Today we honor St. Peter and those who followed as him as bishops of Rome. However, we need to see that Jesus gave authority to the other Apostles, and to their successors as bishops. Paul’s Letter to the Galatians tells us about a time when Peter in refusing to eat with Gentiles had Paul standing up to him, telling him he was wrong.
Between 1962 and 1965 Pope John XXIII, recognizing their authority, called in all the world’s bishops to straighten out our beliefs on every aspect of our faith that has come down to us from the Apostles. He quietly accepted the truths the bishops published.

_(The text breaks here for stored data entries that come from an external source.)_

Relaxed point defects in Y3PdCu (R3)

Each is one defect in a periodic cell, named by the atoms that it adds and removes. Nearby atoms may have rearranged, and its site needn't be the most stable one. Unless it was free, the lattice is the bulk crystal's, which may come from another functional.

One interstitial H atom (Cu3HPd3Y9, net moment 1.1 μB), relaxed in r2SCAN with the lattice free:
16
Lattice="4.422 2.553 -10.7559 -4.422 2.553 -10.7559 0 0.0001 16.1338" pbc="T T T"
Y 1.222 3.356 -11.963
Y 4.418 2.554 -10.733
Pd 1.931 3.018 -9.133
Y 4.418 2.554 -7.291
Cu -1.638 3.192 -7.049
Y 0.899 1.938 -6.585
H 4.418 2.554 -5.03
Y -2.332 2.692 -4.187
Pd 0.838 2.721 -3.755
Cu -0.846 2.373 -1.671
Y 2.289 2.368 -1.207
Y -0.931 3.225 1.191
Pd 1.641 1.923 1.623
Y 4.418 2.554 2.019
Cu -1.951 2.097 3.707
Y -1.171 1.745 6.569

H 1.058 8.911 16.895
H 3.733 0.338 16.994
H 2.538 1.627 17.007
H -1.723 10.639 17.042
H -2.738 8.637 17.057

A slab (C26Co30H39Si60), relaxed in rev-vdW-DF2 with the first 54 atoms held:
155
Lattice="11.3475 0 0 -3.7825 10.6985 0 0 0 25" pbc="T T F"
Co 0 0 6
Si 6.935 0.446 6
Si 9.456 1.337 6
Co 5.043 1.783 6
Si 0.63 2.229 6
Si 3.152 3.12 6
Co -1.261 3.566 6
Si 5.674 4.012 6
Si 8.195 4.904 6
Co 3.783 5.349 6
Si -0.63 5.795 6
Si 1.891 6.687 6
Co -2.522 7.132 6
Si 4.413 7.578 6
Si 6.935 8.47 6
Co 2.522 8.915 6
Si -1.891 9.361 6
Si 0.63 10.253 6
Si 1.261 0.446 7.891
Co 8.195 0.892 7.891
Si 3.783 1.337 7.891
Si 6.304 2.229 7.891
Co 1.891 2.675 7.891
Si 8.826 3.12 7.891
Si 0 4.012 7.891
Co 6.935 4.458 7.891
Si 2.522 4.904 7.891
Si 5.043 5.795 7.891
Co 0.63 6.241 7.891
Si 7.565 6.687 7.891
Si -1.261 7.578 7.891
Co 5.674 8.024 7.891
Si 1.261 8.47 7.891
Si 3.782 9.361 7.891
Co -0.63 9.807 7.891
Si 6.304 10.253 7.891
Co 0 0 9.783
Si 6.935 0.446 9.783
Si 9.456 1.337 9.783
Co 5.043 1.783 9.783
Si 0.63 2.229 9.783
Si 3.152 3.12 9.783
Co -1.261 3.566 9.783
Si 5.674 4.012 9.783
Si 8.195 4.904 9.783
Co 3.783 5.349 9.783
Si -0.63 5.795 9.783
Si 1.891 6.687 9.783
Co -2.522 7.132 9.783
Si 4.413 7.578 9.783
Si 6.935 8.47 9.783
Co 2.522 8.915 9.783
Si -1.891 9.361 9.783
Si 0.63 10.253 9.783
Si 5.122 5.844 11.531
Si -1.229 7.599 11.499
Si 6.174 10.282 11.502
Si 1.24 0.418 11.625
Si 3.727 1.325 11.568
Si 6.147 2.309 11.628
Si 2.553 5.05 11.613
Si 7.662 6.633 11.626
Si 3.82 9.301 11.597
Si 8.885 3.021 11.675
Si -0.019 3.977 11.661
Si 1.356 8.517 11.666
Co 8.013 0.895 11.844
Co 6.969 4.464 11.773
Co 0.604 6.306 11.827
Co -0.634 9.791 11.816
Co 1.916 2.753 11.858
Co 5.785 8.044 11.856
Co 7.447 10.044 13.278
Si 5.7 3.866 13.647
Co 4.528 5.958 13.634
Co 2.988 9.536 13.629
Si 9.204 0.493 13.684
Si 6.711 1.403 13.745
Si 1.045 1.77 13.685
Co 4.126 1.876 13.676
Si 8.32 4.207 13.694
Si -0.324 5.166 13.748
Co -1.497 7.438 13.684
Si 7.406 7.656 13.747
Si 0.733 9.703 13.67
Si 2.556 4.211 13.752
Si 1.49 6.978 13.889
Si -1.664 10.076 13.852
Si 4.894 8.268 13.979
Co -1.005 2.994 14.148
C 10.797 1.024 14.432
C 9.327 5.685 14.435
C 3.174 7.538 14.403
C 5.338 0.454 14.564
C 4.133 3.976 14.638
C 2.496 1.06 14.693
C 7.102 3.087 14.666
C 1.275 5.26 14.717
C 0.196 8.178 14.692
C -2.734 8.787 14.667
C 6.013 6.938 14.763
C 4.583 9.97 14.8
C -1.027 3.196 15.796
C 10.797 0.581 15.884
C 9.162 5.705 15.941
C 3.257 7.289 15.915
H 6.873 10.208 15.926
C 5.192 0.327 16.072
H 3.439 6.224 16.071
C 2.446 1.36 16.194
C 7.314 2.892 16.157
C 4.253 3.868 16.151
C 1.239 4.984 16.214
H 6.598 5.463 16.238
H 8.358 6.377 16.216
C 6.16 6.467 16.197
C 0.145 8.265 16.207
C -2.852 8.788 16.196
H 8.357 2.579 16.288
H 8.869 4.73 16.343
C 4.45 10.053 16.314
H 0.454 10.58 16.335
H 0.356 0.824 16.429
H 9.959 1.01 16.433
H 1.735 2.167 16.423
H 4.927 3.059 16.444
H 1.142 3.91 16.393
H 4.084 7.805 16.399
H -1.293 6.033 16.482
H 2.351 7.538 16.476
H 7.459 8.698 16.539
H 2.181 10.401 16.523
H 5.227 1.29 16.592
H 3.404 1.708 16.572
H 6.699 2.109 16.604
H 3.293 3.683 16.634
H 4.667 4.768 16.608
H -2.3 7.963 16.647
H 1.095 8.6 16.638
H -0.594 8.983 16.573
H 8.141 0.388 16.676
H 0.393 5.468 16.708
H 5.215 6.413 16.738
H -0.082 7.304 16.686
H 3.565 9.524 16.678
H -2.463 9.702 16.651
H 2.184 0.505 16.834
H 7.16 3.799 16.761
H 2.127 5.313 16.758
H 6.787 7.116 16.823
H 5.299 9.595 16.851
C -0.884 3.139 17.279
H 0.051 2.653 17.598
H -0.876 4.156 17.698
H 9.632 2.6 17.764

A slab (C26Co30H39Si60), relaxed in rev-vdW-DF2 with the first 54 atoms held:
155
Lattice="11.3475 0 0 -3.7825 10.6985 0 0 0 25" pbc="T T F"
Co 0 0 6
Si 6.935 0.446 6
Si 9.456 1.337 6
Relaxed structures from a DFT study of a C vacancy near the interface of SiO2 on 4H-SiC(11-20)

They can include metastable forms and reference structures, such as a clean host or a free molecule. Learned potentials proposed many of the starting structures, and made any amorphous part.

A periodic cell (C159H8O114Si212, charge +1, net moment 1 μB), relaxed in HSE06:
493
Lattice="10.6618 10.0772 0 -10.6618 10.0772 0 0.455 0.5969 26.1351" pbc="T T T"
C -2.55 12.2 0.546
C 8.115 12.204 0.535
C -4.232 9.532 0.63
C 6.43 9.529 0.599
Si -7.853 10.239 0.633
Si 2.808 10.244 0.608
C -7.827 12.165 0.6
C 2.836 12.164 0.585
Si 4.579 5.197 0.743
C -6.103 7.09 0.666
C 4.556 7.087 0.681
Si -4.31 7.633 0.675
Si 6.348 7.629 0.672
Si -2.527 10.298 0.737
Si 8.131 10.299 0.715
Si 4.581 15.282 0.727
Si 1.033 2.643 0.776
C 0.943 4.541 0.796
C -4.317 4.61 0.83
Si -0.731 5.362 0.802
C -0.601 7.231 0.758
C -9.576 9.522 0.757
C 1.096 9.521 0.764
Si 1.031 12.724 0.771
Si -4.325 12.81 0.784
Si 6.344 12.819 0.767
C 0.937 14.617 0.791
C -4.322 14.68 0.839
Si -0.737 15.439 0.802
C -0.608 17.308 0.751
Si 1.183 7.676 0.905
Si 1.18 17.756 0.901
Si -1.632 2.738 2.14
Si 5.471 10.24 2.129
Si -1.638 12.813 2.148
Si 0.133 0.177 2.227
C -3.38 7.119 2.233
C 7.267 7.117 2.236
Si -1.603 7.78 2.247
C -6.981 9.623 2.204
C 3.701 9.626 2.176
C 9.02 9.665 2.232
Si -5.206 10.233 2.171
Si 0.158 10.26 2.24
Si -6.959 12.753 2.198
Si 3.713 12.768 2.168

Back in the year 100, a man named Polycarp delighted in the many hours he had sat listening to St. John talk about what he had heard from Jesus. Now, this man Polycarp had a student named Irenaeus who loved hearing Polycarp talk about the basic Christian message.
When Irenaeus was in his fifties he met with people who claimed that God had revealed a new Christianity to them. Irenaeus straightened them out, saying that there could be no true Christianity that conflicts with what was handed on by the Apostles. He wrote that to hear that message one must listen to the unique Christian message derived from the Apostles Peter and Paul and preserved in Rome.
It was in the year 500 that we made the mistake of seeing the pope as the only witness to the true Gospel. The way that happened was that Christianity was almost wiped out when a strong new nation, the Franks, came into the Church. As good as that was, there was a little glitch. The Franks believed that in their nation God had given all power to their King Chlodwech, and so they insisted that in his church God had given all authority to its Pope Symmachus.
The Church in later centuries should not go against its practice in earlier centuries. In 255 when St. Cyprian of Carthage told Pope Stephen he should not interfere in naming bishops to north Arica, and Stephen accepted the rebuke.